Selected passage
= Beginning of Section =

My father came over and I could tell this was going to be a turning point in the relationship with him. He was angry and upset that it had come to this. He was not happy about the price tag that he was assuming by sending my brother to this boarding school. I didn’t even know there were boarding schools in our metro area, but I guess when you got into the more upper class enclaves, you could find one. The Catholic school my brother would attend (which we all found ironic) had a seminary attached to it in addition to the regular high school.
Looking back on it, I think there was no place for any of us to find common ground. Everyone blamed everyone else in the scenario: I blamed my father for not intervening sooner and saving all of us living under lock and key years of anxiety; my father blamed my mother for not having provided more supervision to keep my brother away from the rougher elements that influenced him so badly; my mother blamed my father for reducing the child support and forcing her to work extra hours to be able to pay the bills that mounted as my brother’s depression and anger increased. There was no sympathy from any one of us for any on the other side of the fence. Instead, the battle lines were clearly drawn now: boys against the girls.

= End of Section =

What the exercise asks
In the passage about the brother's move to boarding school, three cases of blame are spelled out after "Everyone blamed everyone else in the scenario". List them in order, stating only who blamed whom.

Given information
= Beginning of Section =

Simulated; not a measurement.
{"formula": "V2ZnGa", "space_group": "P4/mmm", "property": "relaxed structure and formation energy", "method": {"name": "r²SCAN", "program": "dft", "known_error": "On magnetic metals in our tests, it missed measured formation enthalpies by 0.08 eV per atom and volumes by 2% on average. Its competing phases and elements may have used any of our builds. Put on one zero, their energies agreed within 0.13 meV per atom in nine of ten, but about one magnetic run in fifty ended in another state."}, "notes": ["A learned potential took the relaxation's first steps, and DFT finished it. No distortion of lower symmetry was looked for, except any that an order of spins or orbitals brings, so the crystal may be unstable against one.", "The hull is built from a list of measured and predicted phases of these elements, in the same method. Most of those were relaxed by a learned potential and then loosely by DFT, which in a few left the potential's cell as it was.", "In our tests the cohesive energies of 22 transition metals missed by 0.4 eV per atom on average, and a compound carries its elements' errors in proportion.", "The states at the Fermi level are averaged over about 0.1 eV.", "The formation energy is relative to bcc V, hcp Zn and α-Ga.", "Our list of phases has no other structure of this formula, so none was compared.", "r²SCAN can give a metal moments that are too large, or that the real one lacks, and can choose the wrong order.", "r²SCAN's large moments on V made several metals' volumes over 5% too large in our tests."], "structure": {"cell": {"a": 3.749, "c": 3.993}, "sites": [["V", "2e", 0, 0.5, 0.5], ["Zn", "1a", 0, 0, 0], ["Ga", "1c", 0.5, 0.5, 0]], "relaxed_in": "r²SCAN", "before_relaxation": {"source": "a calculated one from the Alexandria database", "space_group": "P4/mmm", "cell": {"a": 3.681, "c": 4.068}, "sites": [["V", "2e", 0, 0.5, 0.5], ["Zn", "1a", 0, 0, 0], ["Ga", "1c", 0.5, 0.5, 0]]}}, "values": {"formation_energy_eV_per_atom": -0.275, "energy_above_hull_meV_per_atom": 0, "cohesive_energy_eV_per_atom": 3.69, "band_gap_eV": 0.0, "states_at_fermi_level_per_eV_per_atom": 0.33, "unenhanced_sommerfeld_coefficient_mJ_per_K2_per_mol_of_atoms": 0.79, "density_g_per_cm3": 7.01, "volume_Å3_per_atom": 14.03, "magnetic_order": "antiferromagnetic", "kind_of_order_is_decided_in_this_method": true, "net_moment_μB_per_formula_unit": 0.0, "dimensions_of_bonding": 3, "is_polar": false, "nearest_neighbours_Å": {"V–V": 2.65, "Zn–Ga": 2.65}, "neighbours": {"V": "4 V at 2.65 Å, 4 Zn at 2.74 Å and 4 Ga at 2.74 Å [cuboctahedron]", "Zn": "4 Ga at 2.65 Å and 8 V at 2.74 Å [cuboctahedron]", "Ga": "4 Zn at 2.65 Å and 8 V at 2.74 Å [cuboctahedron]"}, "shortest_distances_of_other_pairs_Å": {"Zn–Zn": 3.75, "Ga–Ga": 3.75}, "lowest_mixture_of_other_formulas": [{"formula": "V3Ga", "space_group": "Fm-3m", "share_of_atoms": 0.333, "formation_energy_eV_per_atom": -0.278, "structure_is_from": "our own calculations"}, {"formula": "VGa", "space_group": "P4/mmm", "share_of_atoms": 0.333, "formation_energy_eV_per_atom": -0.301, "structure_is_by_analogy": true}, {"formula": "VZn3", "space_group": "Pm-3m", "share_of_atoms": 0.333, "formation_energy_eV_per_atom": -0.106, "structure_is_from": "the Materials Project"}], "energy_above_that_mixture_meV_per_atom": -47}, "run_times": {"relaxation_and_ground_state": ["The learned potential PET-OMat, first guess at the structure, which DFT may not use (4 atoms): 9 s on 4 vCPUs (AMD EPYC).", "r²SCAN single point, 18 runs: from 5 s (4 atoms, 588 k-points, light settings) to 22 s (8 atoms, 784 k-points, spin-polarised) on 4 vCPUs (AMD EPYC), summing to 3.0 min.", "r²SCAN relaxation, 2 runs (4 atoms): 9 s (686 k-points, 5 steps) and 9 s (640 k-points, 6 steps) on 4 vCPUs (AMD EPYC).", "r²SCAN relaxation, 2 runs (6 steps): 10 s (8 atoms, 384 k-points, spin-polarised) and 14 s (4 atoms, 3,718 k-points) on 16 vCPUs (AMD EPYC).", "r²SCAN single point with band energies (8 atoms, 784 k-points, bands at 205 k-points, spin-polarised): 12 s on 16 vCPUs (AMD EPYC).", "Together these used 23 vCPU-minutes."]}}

= End of Section =

Exercise solution
- The narrator blamed the father.
- The father blamed the mother.
- The mother blamed the father.